▶ Problem to solve
According to the thread about saving a DataFrame from Spark running locally, what must the versions of the Amazon libraries match?

--- Reading passage ---

Re: I can't save DataFrame from running Spark locally

2018-01-23 Thread Patrick Alwell

Spark cannot read locally from S3 without an S3a protocol; you’ll more than 
likely need a local copy of the data or you’ll need to utilize the proper jars 
to enable S3 communication from the edge to the datacenter.

https://stackoverflow.com/questions/30385981/how-to-access-s3a-files-from-apache-spark

Here are the jars: 
https://mvnrepository.com/artifact/org.apache.hadoop/hadoop-aws

Looks like you already have them, in which case you’ll have to make small 
configuration changes, e.g. s3 --> s3a

Keep in mind: The Amazon JARs have proven very brittle: the version of the 
Amazon libraries must match the versions against which the Hadoop binaries were 
built.

https://hortonworks.github.io/hdp-aws/s3-s3aclient/index.html#using-the-s3a-filesystem-client




From: Toy 
Date: Tuesday, January 23, 2018 at 11:33 AM
To: "user@spark.apache.org"

--- Collected data ---

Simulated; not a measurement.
{"material": "Li4Sr3Sb4", "space_group": "Immm (71)", "method": "Plane-wave PAW DFT in our DFT code, on a perfect, fully ordered crystal, which may really be disordered, or stable only at another pressure or temperature. The main method, r²SCAN, relaxed it at 0 K within its space group, and searched its primitive cell for a lower electronic or magnetic state. Its Fermi surface is in r²SCAN, PBEsol, LAK (the meta-GGA of Lebeda, Aschebrock and Kümmel), HSE06 and r²SCAN with spin–orbit coupling, all from that structure and any moments, with no further search. Spin–orbit coupling is left out unless it's named. The interpolated bands were cut into sheets at a row of energies, for a thermal mean at 295 K, and Chambers's formula was summed over the electrons' semiclassical orbits on them, without magnetic breakdown. Except in any section on phonons, the scattering isn't calculated. Every state is assumed to have either the same mean free path λ or the same relaxation time, whose size then cancels from the weak-field Hall coefficient.", "definitions": "The Hall tensor R is that of E = (R B) × J, and is negative for electrons. Its mean is a third of its trace. The Hall density is 1/|eR|, from that mean, and counts the carriers only for a single round pocket. ρλ is the resistivity times an equal path, and its mean is that of the mean conductivity. The Hall mobility is the size of the mean R over the mean resistivity, so in an anisotropic metal it mixes directions. It's left out where the anisotropy is extreme, or puts it above the mobility for every choice of axes. The ballistic conductance is per area of the named plane. x lies along a, y in the plane of a and b, and z at right angles to both.", "tests": "Our tests, as shares of a Hall tensor's largest component (or of 0.5e-10 m³/C, if that is more), for assumed scattering: in the main method, finer meshes and sheets moved 4,153 metals' tensors at 0 K by a median 0.2%, nine in ten by 1% or less, and the worst by 56%. Coarser sheets, which stand in where the usual ones fail, moved about 60 mostly small cells' at 295 K by a median of under 1% (the larger ones' by under 2%), and by up to 13%, but for 145% in the most anisotropic. In PBEsol, VASP with BoltzTraP2 repeated 128 cells of up to 8 atoms within a median 3% for equal paths and 5% for equal times, though a tenth were over about 20% off, and the worst 74%. The finer settings moved the mean transverse magnetoresistance at 100 T nm by a median 0.3% of itself and up to 10%, and the coarser ones by up to 7%, where it's over 0.001%. HSE06's k-mesh is twice as coarse as the others', and neither it nor the phonons' meshes were tested.", "lab_check": "Our Hall coefficients missed their lab check, which was fixed beforehand for equal paths. In 15 nonmagnetic compounds at room temperature, two of them silicides and none an aluminide, the main method's differed from the measured ones by a median 61%, with one sign wrong, and 5 of 14 elements' signs were wrong too. For equal times the compounds' differed by 56%, with no sign wrong. With the phonons' own scattering they differed by 39%, with no sign wrong, in the 14 that gave a value. Most of the measurements are of films or were read off figures, and three doubtful ones were left out. Other studies of three of our worst misses, which we looked for only afterwards, differ from those used by up to tenfold and lie nearer to ours, so these figures may overstate our errors up to twofold.", "doubts": ["Dispersion may matter to its structure, and was left out, so any weakly bound layers or chains may lie too far apart.", "Some of these results are doubtful; see the notes after them."], "with_the_phonons'_scattering": "Its phonons weren't calculated, so its stability is unchecked too.", "Hall_coefficient_at_295_K_for_assumed_scattering_1e-10_m3_C": {"r²SCAN": {"equal_mean_free_paths": {"field along a": 77.0, "field along b": 216.0, "field along c": -22.8, "mean": 90.1}, "equal_relaxation_times": {"field along a": 66.1, "field along b": 188.0, "field along c": 42.7, "mean": 99.0}}, "PBEsol": {"equal_mean_free_paths": {"field along a": 46.4, "field along b": 127.0, "field along c": 23.0, "mean": 65.3}, "equal_relaxation_times": {"field along a": 32.8, "field along b": 91.7, "field along c": 14.2, "mean": 46.3}}, "LAK": {"equal_mean_free_paths": {"field along a": 102.0, "field along b": 265.0, "field along c": -54.9, "mean": 104.0}, "equal_relaxation_times": {"field along a": 145.0, "field along b": 320.0, "field along c": 90.6, "mean": 185.0}}, "HSE06": {"equal_mean_free_paths": {"field along a": -92.8, "field along b": 264.0, "field along c": -70.3, "mean": 33.8}, "equal_relaxation_times": {"field along a": 116.0, "field along b": 449.0, "field along c": 201.0, "mean": 255.0}}, "r²SCAN with spin–orbit coupling": {"equal_mean_free_paths": {"field along a": 70.6, "field along b": 267.0, "field along c": 7.54, "mean": 115.0}, "equal_relaxation_times": {"field along a": 48.5, "field along b": 233.0, "field along c": 28.3, "mean": 103.0}}}, "its_mean_for_equal_paths": {"sign": "All 5 methods with a value have it positive, though they share that assumption.", "range_across_methods_1e-10_m3_C": 81.2, "as_percent_of_their_mean_size": 99.0}, "from_that_mean": {"r²SCAN": {"sign": "as of holes", "Hall_density_1e22_per_cm3": 0.0693, "Hall_density_per_atom": 0.0181, "Hall_mobility_for_each_nm_of_path_cm2_V_s": 5.03}, "PBEsol": {"sign": "as of holes", "Hall_density_1e22_per_cm3": 0.0956, "Hall_density_per_atom": 0.025, "Hall_mobility_for_each_nm_of_path_cm2_V_s": 7.43}, "LAK": {"sign": "as of holes", "Hall_density_1e22_per_cm3": 0.06, "Hall_density_per_atom": 0.0157, "Hall_mobility_for_each_nm_of_path_cm2_V_s": 4.31}, "HSE06": {"sign": "as of holes", "Hall_density_1e22_per_cm3": 0.185, "Hall_density_per_atom": 0.0484, "Hall_mobility_for_each_nm_of_path_cm2_V_s": 0.919}, "r²SCAN with spin–orbit coupling": {"sign": "as of holes", "Hall_density_1e22_per_cm3": 0.0542, "Hall_density_per_atom": 0.0142, "Hall_mobility_for_each_nm_of_path_cm2_V_s": 8.39}}, "by_band_in_r²SCAN_for_equal_paths": {"about": "The bands near the Fermi level, upwards in energy, but for those with next to no part. Two that a screw axis sticks together on a face of the zone count as one.", "bands": [{"percent_of_the_conductivity": 0.0, "part_of_the_mean_Hall_coefficient_1e-10_m3_C": 0.019}, {"percent_of_the_conductivity": 0.4, "part_of_the_mean_Hall_coefficient_1e-10_m3_C": 8.36}, {"percent_of_the_conductivity": 46.0, "part_of_the_mean_Hall_coefficient_1e-10_m3_C": 156.0}, {"percent_of_the_conductivity": 53.6, "part_of_the_mean_Hall_coefficient_1e-10_m3_C": -74.7}]}, "magnetoresistance": {"about": "The rise of the resistivity in a field, in % and to no finer than 0.001, for equal paths. It depends only on the field times the path. A mean is over fields and currents along x, y and z. These values have no lab check.", "transverse_mean": {"r²SCAN": {"100 T nm": 2.3, "1000 T nm": 100.0}, "PBEsol": {"100 T nm": 4.6, "1000 T nm": 130.0}, "LAK": {"100 T nm": 2.3, "1000 T nm": 120.0}, "HSE06": {"100 T nm": 3.4, "1000 T nm": 180.0}, "r²SCAN with spin–orbit coupling": {"100 T nm": 2.6, "1000 T nm": 120.0}}, "longitudinal_mean": {"r²SCAN": {"100 T nm": 0.37, "1000 T nm": 3.3}, "PBEsol": {"100 T nm": 1.2, "1000 T nm": 12.0}, "LAK": {"100 T nm": 0.29, "1000 T nm": 2.1}, "HSE06": {"100 T nm": 0.42, "1000 T nm": 2.5}, "r²SCAN with spin–orbit coupling": {"100 T nm": 0.47, "1000 T nm": 5.9}}, "in_r²SCAN_at_100_T_nm": {"field along x": {"current along x": 0.22, "current along y": 0.73, "current along z": 3.1}, "field along y": {"current along x": 0.38, "current along y": 0.057, "current along z": 2.0}, "field along z": {"current along x": 3.9, "current along y": 3.6, "current along z": 0.83}}}, "Fermi_surface": {"r²SCAN": {"rho_lambda_1e-16_ohm_m2": {"along a": 216.0, "along b": 89.2, "along c": 1080.0, "mean": 179.0}, "mean_speed_1e5_m_s": 3.67, "ballistic_conductance_1e15_S_m2": {"(001)": 0.0143, "(100)": 0.0352, "(010)": 0.0644, "(110)": 0.0472, "(101)": 0.0341, "(011)": 0.0585, "(111)": 0.0459}}, "PBEsol": {"rho_lambda_1e-16_ohm_m2": {"along a": 88.3, "along b": 50.2, "along c": 345.0, "mean": 87.9}, "mean_speed_1e5_m_s": 3.93, "ballistic_conductance_1e15_S_m2": {"(001)": 0.0344, "(100)": 0.0791, "(010)": 0.119, "(110)": 0.0983, "(101)": 0.0772, "(011)": 0.109, "(111)": 0.0959}}, "LAK": {"rho_lambda_1e-16_ohm_m2": {"along a": 286.0, "along b": 121.0, "along c": 1590.0, "mean": 242.0}, "mean_speed_1e5_m_s": 3.45, "ballistic_conductance_1e15_S_m2": {"(001)": 0.0101, "(100)": 0.0267, "(010)": 0.0478, "(110)": 0.035, "(101)": 0.0257, "(011)": 0.0434, "(111)": 0.034}}, "HSE06": {"rho_lambda_1e-16_ohm_m2": {"along a": 449.0, "along b": 187.0, "along c": 1680.0, "mean": 368.0}, "mean_speed_1e5_m_s": 3.32, "ballistic_conductance_1e15_S_m2": {"(001)": 0.00844, "(100)": 0.0173, "(010)": 0.031, "(110)": 0.0227, "(101)": 0.0167, "(011)": 0.0283, "(111)": 0.0221}}, "r²SCAN with spin–orbit coupling": {"rho_lambda_1e-16_ohm_m2": {"along a": 155.0, "along b": 73.3, "along c": 556.0, "mean": 137.0}, "mean_speed_1e5_m_s": 3.51, "ballistic_conductance_1e15_S_m2": {"(001)": 0.0214, "(100)": 0.0484, "(010)": 0.0798, "(110)": 0.0613, "(101)": 0.0468, "(011)": 0.0732, "(111)": 0.0597}}}, "at_0_K": {"Hall_coefficient_1e-10_m3_C": {"r²SCAN": {"equal_mean_free_paths": {"field along a": 95.0, "field along b": 186.0, "field along c": -45.2, "mean": 78.6}, "equal_relaxation_times": {"field along a": 72.7, "field along b": 187.0, "field along c": 50.9, "mean": 104.0}}, "PBEsol": {"equal_mean_free_paths": {"field along a": 58.6, "field along b": 127.0, "field along c": 24.7, "mean": 70.0}, "equal_relaxation_times": {"field along a": 44.5, "field along b": 93.3, "field along c": 16.4, "mean": 51.4}}, "LAK": {"equal_mean_free_paths": {"field along a": 128.0, "field along b": 277.0, "field along c": -91.7, "mean": 105.0}, "equal_relaxation_times": {"field along a": 146.0, "field along b": 330.0, "field along c": 104.0, "mean": 193.0}}, "HSE06": {"equal_mean_free_paths": {"field along a": -350.0, "field along b": 95.4, "field along c": -210.0, "mean": -155.0}, "equal_relaxation_times": {"field along a": -2.56, "field along b": 407.0, "field along c": 262.0, "mean": 222.0}}, "r²SCAN with spin–orbit coupling": {"equal_mean_free_paths": {"field along a": 90.1, "field along b": 278.0, "field along c": 10.2, "mean": 126.0}, "equal_relaxation_times": {"field along a": 62.7, "field along b": 248.0, "field along c": 35.4, "mean": 115.0}}}, "largest_change_of_a_component_with_finer_meshes_and_sheets_in_r²SCAN": {"equal_mean_free_paths": {"1e-10_m3_C": 0.57, "percent_of_the_largest_component": 0.3}, "equal_relaxation_times": {"1e-10_m3_C": 0.091, "percent_of_the_largest_component": 0.0}}}, "copper_calculated_likewise": {"Hall_coefficient_at_295_K_1e-10_m3_C": {"with_the_phonons'_scattering": {"r²SCAN": -0.399, "PBEsol": -0.389, "RPBE": -0.477}, "equal_mean_free_paths": {"r²SCAN": -0.357, "PBEsol": -0.358, "LAK": -0.35, "HSE06": -0.375}, "equal_relaxation_times": {"r²SCAN": -0.452, "PBEsol": -0.453, "LAK": -0.444, "HSE06": -0.472}}, "transverse_magnetoresistance_at_100_T_nm_percent": {"r²SCAN": 0.027, "PBEsol": 0.027, "LAK": 0.027, "HSE06": 0.028}}, "structure_in_r²SCAN": {"conventional_cell": {"lengths_A": [4.8247, 7.5214, 15.8772], "angles_deg": [90.0, 90.0, 90.0]}, "primitive_vectors_A": [[-2.4123, 3.7607, 7.9386], [2.4123, -3.7607, 7.9386], [2.4123, 3.7607, -7.9386]], "fractional_sites": [["Li", 0.6304, 0.3239, 0.3065], ["Li", 0.0174, 0.3239, 0.6935], ["Li", 0.9826, 0.6761, 0.3065], ["Li", 0.3696, 0.6761, 0.6935], ["Sr", 0.0, 0.0, 0.0], ["Sr", 0.3695, 0.8695, 0.5], ["Sr", 0.6305, 0.1305, 0.5], ["Sb", 0.69, 0.5, 0.19], ["Sb", 0.31, 0.5, 0.81], ["Sb", 0.2135, 0.2135, 0.0], ["Sb", 0.7865, 0.7865, 0.0]]}, "notes_on_the_results": {"doubts": ["In r²SCAN, LAK and HSE06 its Fermi surface is small, so a slight shift of its bands or slight doping could change these values greatly.", "For a field along at least one axis, the Hall coefficient's sign depends on the scattering.", "In r²SCAN its ρλ differs 12-fold between directions, so a polycrystal's Hall coefficient can lie far from this mean."]}, "run_times": ["r²SCAN relaxation of the crystal, with a search for lower electronic states, in our DFT code (11 atoms): 681 s on 32 vCPUs (AMD EPYC).", "r²SCAN Fermi sheets at 295 K, with their orbits in a magnetic field, in our DFT code (11 atoms): 108 s on 16 vCPUs (AMD EPYC 9755).", "r²SCAN Fermi sheets at 0 K, with their orbits in a magnetic field, in our DFT code, 2 runs (11 atoms): 70 to 183 s each on 16 vCPUs (Intel Xeon).", "PBEsol Fermi sheets at 295 K, with their orbits in a magnetic field, in our DFT code (11 atoms): 163 s on 16 vCPUs (AMD EPYC).", "PBEsol Fermi sheets at 0 K, with their orbits in a magnetic field, in our DFT code (11 atoms): 113 s on 16 vCPUs (Intel Xeon).", "LAK Fermi sheets at 295 K, with their orbits in a magnetic field, in our DFT code (11 atoms): 162 s on 16 vCPUs (Intel Xeon).", "LAK Fermi sheets at 0 K, with their orbits in a magnetic field, in our DFT code (11 atoms): 183 s on 16 vCPUs (Intel Xeon).", "HSE06 Fermi sheets at 295 K, with their orbits in a magnetic field, in our DFT code (11 atoms): 126 s on 16 vCPUs (AMD EPYC).", "HSE06 Fermi sheets at 0 K, with their orbits in a magnetic field, in our DFT code (11 atoms): 198 s on 16 vCPUs (AMD EPYC 9755).", "r²SCAN with spin–orbit coupling Fermi sheets at 295 K, with their orbits in a magnetic field, in our DFT code (11 atoms): 634 s on 16 vCPUs (Intel Xeon).", "r²SCAN with spin–orbit coupling Fermi sheets at 0 K, with their orbits in a magnetic field, in our DFT code (11 atoms): 286 s on 16 vCPUs (Intel Xeon)."]}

---

▶ Answer section
The versions against which the Hadoop binaries were built.